Antietam Paper Co. v. Chronicle Publishing Co.

20 S.E. 366 | N.C. | 1894

This is a creditor's bill brought for the purpose of collecting the assets of the Chronicle Publishing Company, and applying *101 the same to the claims of its various creditors. The receivers appointed by the court having sold the property of the said defendant, and there now being in their hands the proceeds of such sale, it becomes necessary to determine the claims of the several creditors to the said fund.

1. We are clearly of the opinion that the mortgage to Josephus Daniels was properly executed under the Act of 1893, chapter 95, and the only point made against the validity of the said mortgage which seems to be seriously insisted upon is that it was not authorized by a regular general meeting of the stockholders. The mortgage was made pursuant to a resolution of a majority of the stockholders at a meeting (145) held by them on 19 March, 1892, which was not "a regular general meeting." It is well settled that corporations, other than railroad corporations, have a general power to mortgage their property, unless there is some provision in their charters expressly prohibiting or regulating this right. "The right to mortgage is a natural result of the right to incur an indebtedness." Cook on Stock and Stockholders, 760779. Even where the charter provides as to how the assent of the stockholders is to be given, and this is not strictly followed, "such a provision is regarded as intended for the protection and security of the stockholders, and in the absence of fraud and objection upon their part, defects in the proceeding by which the assent is given cannot be made to invalidate the mortgage, unless they are of such a substantial character that the giving of the assent cannot be inferred. . . . Other corporate creditors cannot raise this objection to the mortgage." Cook, supra, note 2, and the authorities cited. In the case before us there is no objection on the part of any stockholder, and, according to the principles above stated, we must hold that the mortgage in question is valid so far as this action is concerned.

2. Several of the creditors claimed priority over the above-mentioned mortgagee under section 1255 of The Code. They insist that the articles in question (paper, ink, gas, a cut of Santa Claus, and the like) are "materials furnished" within the above provision. Without discussing the various authorities cited on the argument, we are content to adopt the construction placed upon the statute by this Court in Bank v.Manufacturing Co., 96 N.C. 298. The Court said: "We are disposed to concur in the view of counsel for the appellant Hall that the section, so far as it relates to claims for labor performed or material furnished, pursuing very nearly the words used in section 1781, was designed by its disabling effect to more effectually, secure the liens given by the Constitution to the laborer (Art. X, sec. 4), and the statute (146) extending the lien to materials furnished. But the lien is further extended to torts, and compensation is provided against any alienation attempted to defeat the claim." After holding that, under the circumstances *102 of that case, machinery or other articles purchased abroad and used in putting up a mill "or facilitating its workings afterwards" was not within the act, Smith, C. J., remarked that "the consequences would be pernicious and destructive of all fair and safe dealings with corporations if a secret lien, founded upon a sale by a distant creditor, of which a person had no information or means of information provided by law, could be set up as paramount to his demand, and unless imperatively demanded such a construction ought not to be put upon an enactment as will lead to this result."

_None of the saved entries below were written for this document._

Machine-learning estimates (not simulated directly):

Q: What does ML-r2SCAN give for BaHfGe2O7 (space group C2) (temp. 300 K)?
A: The kL (no isotope scattering) is 4.1 W/m-K.

Q: What does ML-r2SCAN give for Be15ZnSi16As32 (space group I-4) (at 300 K)?
A: The kL (no isotope scattering) is 67 W/m-K.

Q: What does ML-r²SCAN+rVV10 give for Be2TeSe (space group P41212) (temperature: 300)?
A: The directionally averaged lattice thermal conductivity κl at 300 K for a monoisotopic composition (Peierls–Boltzmann equation, r2SCAN) is 29.3 W/m-K.

Q: What does ML-r2SCAN give for MnS (space group F-43m) (temp. 300 K)?
A: The kL (no isotope scattering) is 23.0 W/m-K.

Q: What does ML-r²SCAN+rVV10 give for Ba2CaAs2 (space group P-3m1) (temperature: 300)?
A: The directionally averaged lattice thermal conductivity κl at 300 K for a monoisotopic composition (Peierls–Boltzmann equation, r2SCAN) is 1.14 W/m-K.

Q: What does ML-r²SCAN+rVV10 give for LuOI (space group P4/nmm) (temperature: 300)?
A: The directionally averaged lattice thermal conductivity κl at 300 K for a monoisotopic composition (Peierls–Boltzmann equation, r2SCAN) is 5.3 W/m-K.

Task: estimate the ML-r2SCAN result for Ti2Cr2FeO9 (space group P-3).
Answer: directionally averaged lattice thermal conductivity κl at 300 K for a monoisotopic composition (Peierls–Boltzmann equation, r2SCAN) 6.8 W/m-K

Task: estimate the ML-r2SCAN result for MgNb2O6 (space group P3) (at 300 K).
Answer: kL (no isotope scattering) 5.2 W/m-K

Q: What does ML-r2SCAN give for CaC4O4 (space group I4/mcm)?
A: The directionally averaged lattice thermal conductivity κl at 300 K for a monoisotopic composition (Peierls–Boltzmann equation, r2SCAN) is 3.9 W/m-K.

Task: estimate the ML-r2SCAN result for BeZrN2 (space group P3m1) (temp. 300 K).
Answer: kL (no isotope scattering) 9.9 W/m-K

Task: estimate the ML-r2SCAN result for Th3Cd9InP6Se7 (space group R3m) (temp. 300 K).
Answer: kL (no isotope scattering) 2.56 W/m-K

Task: estimate the ML-r²SCAN+rVV10 result for ZnBeSi2O6 (space group P-4m2).
Answer: directionally averaged lattice thermal conductivity κl at 300 K for a monoisotopic composition (Peierls–Boltzmann equation, r2SCAN) 13.6 W/m-K

Q: What does ML-r2SCAN give for LaTaON2 (space group Pmc2_1)?
A: The directionally averaged lattice thermal conductivity κl at 300 K for a monoisotopic composition (Peierls–Boltzmann equation, r2SCAN) is 5.0 W/m-K.

Q: What does ML-r2SCAN give for Ra5OSe4 (space group F222)?
A: The directionally averaged lattice thermal conductivity κl at 300 K for a monoisotopic composition (Peierls–Boltzmann equation, r2SCAN) is 1.16 W/m-K.

Task: estimate the ML-r²SCAN+rVV10 result for Li2AgTe2S2O12 (space group Pm) (temperature: 300).
Answer: directionally averaged lattice thermal conductivity κl at 300 K for a monoisotopic composition (Peierls–Boltzmann equation, r2SCAN) 1.23 W/m-K

Q: What does ML-r²SCAN+U give for CaBiGaO4 (space group Cmcm) (at 300 K)?
A: The kL (no isotope scattering) is 5.9 W/m-K.

Task: estimate the ML-r2SCAN result for Au3YO6 (space group P-1) (temp. 300 K).
Answer: kL (no isotope scattering) 11.2 W/m-K

Task: estimate the ML-r2SCAN result for La2BeO4 (space group Pna21) (temperature: 300).
Answer: directionally averaged lattice thermal conductivity κl at 300 K for a monoisotopic composition (Peierls–Boltzmann equation, r2SCAN) 1.61 W/m-K

Q: What does ML-r2SCAN give for C23H15BrO (space group Cmmm) (temperature: 300)?
A: The directionally averaged lattice thermal conductivity κl at 300 K for a monoisotopic composition (Peierls–Boltzmann equation, r2SCAN) is 1.72 W/m-K.

Q: What does ML-r2SCAN give for SrPO3 (space group P2_1/c) (temp. 300 K)?
A: The kL (no isotope scattering) is 2.44 W/m-K.

Q: What does ML-r2SCAN give for Li2VCu7Pd3O16 (space group P-1)?
A: The directionally averaged lattice thermal conductivity κl at 300 K for a monoisotopic composition (Peierls–Boltzmann equation, r2SCAN) is 5.9 W/m-K.

Q: What does ML-r2SCAN give for Y2CdSe4 (space group Fd-3m)?
A: The directionally averaged lattice thermal conductivity κl at 300 K for a monoisotopic composition (Peierls–Boltzmann equation, r2SCAN) is 3.9 W/m-K.

Q: What does ML-r2SCAN give for Zn12CrMo3O24 (space group P-31m) (at 300 K)?
A: The kL (no isotope scattering) is 1.60 W/m-K.

Task: estimate the ML-r²SCAN+rVV10 result for KCaBeBr5 (space group C2/c) (temp. 300 K).
Answer: kL (no isotope scattering) 0.56 W/m-K

Task: estimate the ML-r²SCAN+rVV10 result for Al2Te5 (space group P4/mcc) (temp. 300 K).
Answer: kL (no isotope scattering) 3.13 W/m-K

Task: estimate the ML-r2SCAN result for LiGaSe2 (space group Pna2_1).
Answer: directionally averaged lattice thermal conductivity κl at 300 K for a monoisotopic composition (Peierls–Boltzmann equation, r2SCAN) 8.1 W/m-K

Q: What does ML-r2SCAN give for InGaO3 (space group P6_3/mmc)?
A: The directionally averaged lattice thermal conductivity κl at 300 K for a monoisotopic composition (Peierls–Boltzmann equation, r2SCAN) is 23.5 W/m-K.

Task: estimate the ML-r²SCAN+rVV10 result for Ag4Ge2Te3S3 (space group P2_12_12_1) (temp. 300 K).
Answer: kL (no isotope scattering) 0.305 W/m-K

Q: What does ML-r²SCAN+rVV10 give for BiLiTe2 (space group P3m1) (temperature: 300)?
A: The directionally averaged lattice thermal conductivity κl at 300 K for a monoisotopic composition (Peierls–Boltzmann equation, r2SCAN) is 1.60 W/m-K.

Q: What does ML-r2SCAN give for K2U2MoO10 (space group P21/c)?
A: The directionally averaged lattice thermal conductivity κl at 300 K for a monoisotopic composition (Peierls–Boltzmann equation, r2SCAN) is 0.98 W/m-K.

Q: What does ML-r²SCAN+U give for Mn3P2O8 (space group Cmce) (temp. 300 K)?
A: The kL (no isotope scattering) is 2.72 W/m-K.

Task: estimate the ML-r2SCAN result for VAl4S7 (space group R-3c) (temp. 300 K).
Answer: kL (no isotope scattering) 8.1 W/m-K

We have examined the numerous authorities to which we have been referred by counsel, but they do not, in our opinion, sustain the contention that the articles furnished by the appellants are embraced by the statute. We do not deem it necessary to enter into a general discussion of the subject. It is sufficient to say that these articles, which in no sense are attached to or enhance the value of the property, cannot be considered as within the spirit or letter of the act.

The order as to the cost was, in this case, within the discretion of the court.

Affirmed.

APPEAL OF DEFENDANT SADLER IN SAME CASE.

For the reasons given in the foregoing appeal, the judgment is affirmed.

Cited: Heath v. Cotton Mills, post, 208; Benbow v. Cook, post, 334; CoalCo. v. Light Co., 118 N.C. 234.